Estonia to Help Crimean Tatars Tell the World About the Occupation

By Paul Goble
The victims of almost 50 years of Soviet occupation themselves, Estonians are now preparing to help the Crimean Tatars, who have again come under Russian occupation. At a press conference in Kyiv, Mart Nutt, a member of the Estonian parliament, and Oliver Loode, the Estonian vice president of the United Nations forum on indigenous peoples, outline what they hope to do in cooperation with Mustafa Cemilev, the longtime leader of the Crimean Tatar national movement, Serhi Kostinsky, a Verkhovna Rada deputy who oversees television and radio policy, and the project’s Crimean Tatar producer Emine Dzheppar (, October 6).

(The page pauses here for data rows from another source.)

## In<sub>0.1875</sub>Al<sub>0.125</sub>Ga<sub>0.6875</sub>As–Al<sub>0.4375</sub>Ga<sub>0.5625</sub>As<sub>0.625</sub>P<sub>0.375</sub> heterointerface grown on In<sub>0.25</sub>Al<sub>0.75</sub>As(001)
ML-HSE06 + spin-orbit coupling results
remark: this method failed a lab check
electron barrier from the first layer into the second: 0.32 eV

## Y2Rh3Ge5 (F-43m)
ML-r2SCAN results
formation energy: -0.76 eV per atom

## YAg<sub>3</sub>La<sub>2</sub>Te<sub>6</sub> (C2/m, no. 12)
ML-r2SCAN results
remark: without LO-TO splitting
highest zone-center phonon: 154 cm⁻¹

## Ta6TiZn2InC2 (P-31m)
ML-r2SCAN results
remark: without LO-TO splitting
highest zone-center phonon: 657 cm⁻¹

## β-Al0.25In0.25Ga1.5O3/β-In0.25Ga1.75O3 on β-Al0.75In0.5Ga0.75O3(010)
an ML model of a dielectric-dependent hybrid + spin-orbit coupling results
remark: this method failed a lab check
hole barrier from the first layer into the second: 0.05 eV

## amorphous Ti59Hf20La17Al4
ML-r2SCAN results
remark: a learned potential made the glass
formation energy: 0.15 eV/atom

## β-AlGaO<sub>3</sub>–β-AlIn<sub>0.5</sub>Ga<sub>0.5</sub>O<sub>3</sub> heterointerface grown on β-Ga<sub>2</sub>O<sub>3</sub>(001)
an ML model of a dielectric-dependent hybrid + spin-orbit coupling results
remark: this method failed a lab check
electron barrier from the first layer into the second: -0.75 eV

## La<sub>2</sub>Ni<sub>3</sub>Sn<sub>5</sub> (Ibam, no. 72)
ML-r2SCAN results
plasma frequency: 2.94 eV

## SiP<sub>4</sub>H<sub>8</sub> (P2<sub>1</sub>/c, no. 14)
ML-r2SCAN+rVV10, without spin-orbit coupling, averaged at 300 K, over all directions results
mean hole mass: 2.59 mₑ

## PrZnAsO (P4/nmm)
ML-HSE06 results
electronic permittivity: 8.6

## Ba<sub>2</sub>Tl<sub>2</sub>VSnO<sub>7</sub> (P2<sub>1</sub>/m, no. 11)
ML-r2SCAN+U results
electron effective mass: 1.25 electron masses

## In<sub>2</sub>SnO<sub>4</sub> (C2/c, no. 15)
ML-r2SCAN+rVV10 results
bulk modulus: 85 GPa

Estimates, from a fitted model

For each compound: ML-estimated electron affinity EA [eV]; ML-estimated volume per atom [Å³ per atom]
BaSrCu$_2$S$_4$: 3.01 22
SrMo$_2$Se$_2$S$_3$: 4.16 21
FeBiS$_2$: 4.39 21
Zn$_{1.76}$Sn$_{0.24}$N$_2$: 3.85 11.6
Rb$_7$Pd$_2$Cl$_{15}$: 4.17 30
MgCdS2: 3.81 24
AuO: 6.03 14.4
Li2Ga2GeO6: 3.55 11.3
SnCuS$_2$: 3.89 21
InCl$_3$: 4.31 27
Cu$_2$GePbSe$_4$: 4.15 24
CH$_{5.94}$O$_{0.06}$NSnCl$_3$ (Pc, no. 7): 3.39 14.8
BaCu$_2$GeO$_{3.2}$Se$_{0.8}$: 2.72 16.2
Zn2.85Cd0.15P2: 3.58 18.7
SnH6NCl3O: 2.80 14.3
Ti$_{0.9642}$Fe$_{0.0507}$S$_2$: 5.74 19.0
CsSb$_2$Br$_7$: 3.47 36
Ca3W2N6: 2.44 14.5
RbCr$_3$In$_2$Cu$_2$O$_{12}$: 4.44 14.1
Tb$_{0.9}$Pr$_{0.1}$I$_3$: 3.37 41
AsCuS2: 3.78 19.1
ZrAlH$_6$I$_3$N: 3.22 21
InCH$_5$Br$_3$N$_2$: 3.47 16.9
K$_4$Hf$_3$Br$_{14}$: 3.13 33
CH$_6$NGeCl$_3$: 2.88 14.3
CuHg$_3$C$_6$N$_6$Cl$_2$O$_6$: 4.40 16.8
Cs$_4$CdP$_2$: 1.39 43
Cs0.9Na0.1F (Fm-3m): -0.86 26
BrO$_2$: 4.31 16.9
Li0.95Zn0.05Si1.95Ga0.05N3: 1.16 9.9
CsNdBeCoSe$_4$: 2.83 27
CaAg2SnS4: 4.36 23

The Estonians, Ukrainians and Crimean Tatars said that the project was being launched because the international community is too little informed about the problems of the Crimean Tatars under occupation and is not focused on the important reality that the Crimean Tatars are the indigenous population of the Ukrainian peninsula, a status which under international law gives them certain exclusive rights. They added that the three sides had agreed over the course of the next several months to develop a media strategy, one that will involve both several members of the Crimean Tatar Mejlis (de facto representative body of the Crimean Tatars), representatives of the media, and Estonian experts.
Emine Dzheppar said that “the goal of this group is the formulation of a strategy on the basis of which the project will be carried out over the next two years, one that will become a so-called road map for its realization.” The project will organize photographic exhibits in various countries around the world and at the United Nations. In addition, it will produce video materials, including both films and clips, about key problems that the Crimean Tatars now face.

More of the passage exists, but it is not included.